Does CoreML use Neural Engine?

Hi,


I have an Iphone 8 model no

mq6h2gh/a


This phone has an A11 bionic chip. I created a toy caffe model with just two convolutional layers.

I calculated the computing needs for this net is ~150 million MAC.

The Neural Engine is supposed to have 600 billion MAC capacity (or half of it if one MAC is 2 operations).

However my toy network runs for 40-50 msecond! This implies 3-4 GMAC/sec computing capacity, way below the advertised 600GMAC/sec.

I checked and the useCPUOnly feature of MLModel is set to false.

How do I know that CoreML uses the built in neural engine?


For reference the same model did 18 ms forward pass on a 960M Nvidia GPU.

Regards


Gabor

Replies

Correction. The model I created has 1.2 GMAC complexity per inference. This implies 30GMAC runtime inference which is still 1/10 of the advertised.

Now I am doing a 193 GMAC model.

now with the bigger model I reached 148 GMAC/second, which is just about half of the publeshedfigure (600 GOPs=300GMAC).

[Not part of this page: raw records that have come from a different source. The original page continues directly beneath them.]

Calculated properties

SevenNet-l3i5+D3(BJ) (machine-learned potential) predicts that AgAu3In4O8 in R-3m has a bulk modulus K of 126 GPa.

SevenNet-0 (machine-learned potential) gives InCrO₃ in R3̄ a bulk modulus K of 180 GPa.

SevenNet-l3i5 (machine-learned potential) gives MgBeZn₂O₄ in I4̄2m a bulk modulus K of 142 GPa.

PBEsol gives Sr₂PtZn in Amm2 a bulk modulus K of 38 GPa.

r2SCAN predicts that Co₈Au in I4/mmm has a bulk modulus K of 202 GPa.

PET-OMAD-S (machine-learned potential) predicts that YScPd2 in Immm has a bulk modulus K of 100 GPa.

PBEsol gives HfZrMoIr in F4̄3m a bulk modulus K of 200 GPa.

PET-OMat-S (machine-learned potential) predicts that Ba₄Zn₂Bi₃Sb in Cm has a bulk modulus K of 28 GPa.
Calculated properties

[HSE] K4BeAs2 (R-3m): calculated energy band gap = 1.53 eV
[r2SCAN+rVV10] Na3MnNH2 (P4/nmm): mass per unit volume = 2.40 g/cm3, formation energy with respect to competing phases = 86 meV per atom, cohesive energy of the solid = 2.61 eV atom⁻¹
[r²SCAN] LiCuF4 (P21/c): atomic volume = 10.2 Å^3/atom
[r2SCAN+rVV10] silver bismuth ditelluride (R-3m): G = 21 GPa, modulus of elasticity = 57 GPa
[r²SCAN] UOsB4 (Cmmm): mass per unit volume = 12.70 g/cm3, formation energy with respect to competing phases = -30 meV per atom, cohesive energy of the solid = 6.92 eV atom⁻¹, Fermi-level density of states = 0.45 per eV per atom
[r2SCAN+D4] CdThBr6 (R3): mass per unit volume = 4.92 g/cm3
[r²SCAN] Lu2Pt2Pb (P4/mbm): atomic volume = 21.3 Å^3/atom
[derived from the RPA on formation and cohesion (on PBEsol's orbitals)] ordered Na0.5Li2.5BN2 (P2/m): random-phase approximation (RPA) formation energy E_f normalized per N atom = -2.53 eV
[the learned potential PET-MAD, at its own relaxed structure and not DFT's] SrMgTiO4 (Aem2): equilibrium volume predicted by a machine-learned interatomic potential = 12.11 Å^3/atom, formation energy from a machine learning potential at its own optimized geometries = -3.260 eV atom⁻¹, ΔE_MLIP vs. competing phases (all phases MLIP-relaxed) = 76 meV per atom
[r2SCAN+rVV10] NdTcB2O8 (P-1), spin polarization neglected: formation energy per atom = -2.46 eV atom⁻¹
[r²SCAN] Rh2CoIn (Fm-3m): calculated energy band gap = 0.00 eV
[GGA-PBE] elemental antimony (P63/mmc): mass per unit volume = 7.36 g/cm3, formation energy with respect to competing phases = 284 meV per atom, cohesive energy of the solid = 2.41 eV atom⁻¹, Fermi-level density of states = 0.67 per eV per atom; vs experimental value: Sb (R-3m): cohesive energy 262.3 kJ/mol (enthalpy of atomization at 298 K); Sb (rhombohedral, R-3m): density 6.7 g/cm³ (293 K)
{"compound": "ZrTiSi4", "space_group": "Amm2", "method": "r²SCAN", "volume per atom [Å³/atom]": 15.5}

DFT results

When Ni diffusion by exchange with a vacancy in copper [Fm-3m, #225] (substituting for Cu, as a complex with a vacant Cu site) is calculated with optB86b-vdW on r²SCAN geometries (remark: not checked against measurements), the barrier to long-range 3D migration is 1.06 eV, the highest saddle-point energy for solute jumps, relative to the most stable solute–vacancy pair is 1.06 eV and the binding energy of the solute–vacancy pair (positive values mean binding) is 0.00 eV.

When the reaction Si-N + H2O → Si-OH + H-N of one molecule with one Si-N bond in amorphous SiOCN with 11 at.% H (Si40O40N18C10H14 model) (at the bond with the most stable TS found) is calculated with PBE0-D3(BJ) on r²SCAN+rVV10 geometries (remark: barely checked against measurements; the glass is a bond-switching model; probably about 0.2 eV too low, to judge by coupled cluster on molecules; the attacked bond doesn't fully break), the activation energy E_a from the lowest-energy pre-reaction state at the bond is 0.83 eV.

I wonder if it is because only one of the cores is used or because high precision is used (16 bit instead of 8).

So to sum it up:

Iphone 8 can do 150 GMACS top performance.

On the long run the performance drops to 100GMACS because of heating I guess.

I have been continouously running my inference for an hour and the battery dropped to 50%.

So I calculated 3 Watt power consumption for the 100 GMACS. Thats30 GMACS/Watt

And the precision is FP16.

(For comparision I measured the same caffe model on my Nvidia 960M. It gives 600 GMACS for 60Watts. Thats 10 GMACS/Watts.)

Thats hardy a neural accelerator. Seems like GPU inference to me.

I don't believe that CoreML utilizes the A11 Neural Engine.


I have the suspicion that this chip is quite locked down due to it's use in FaceID.

Has there been any updates regarding this?

Seems like a waste not to let Apple Developers access this power with our own CoreML apps.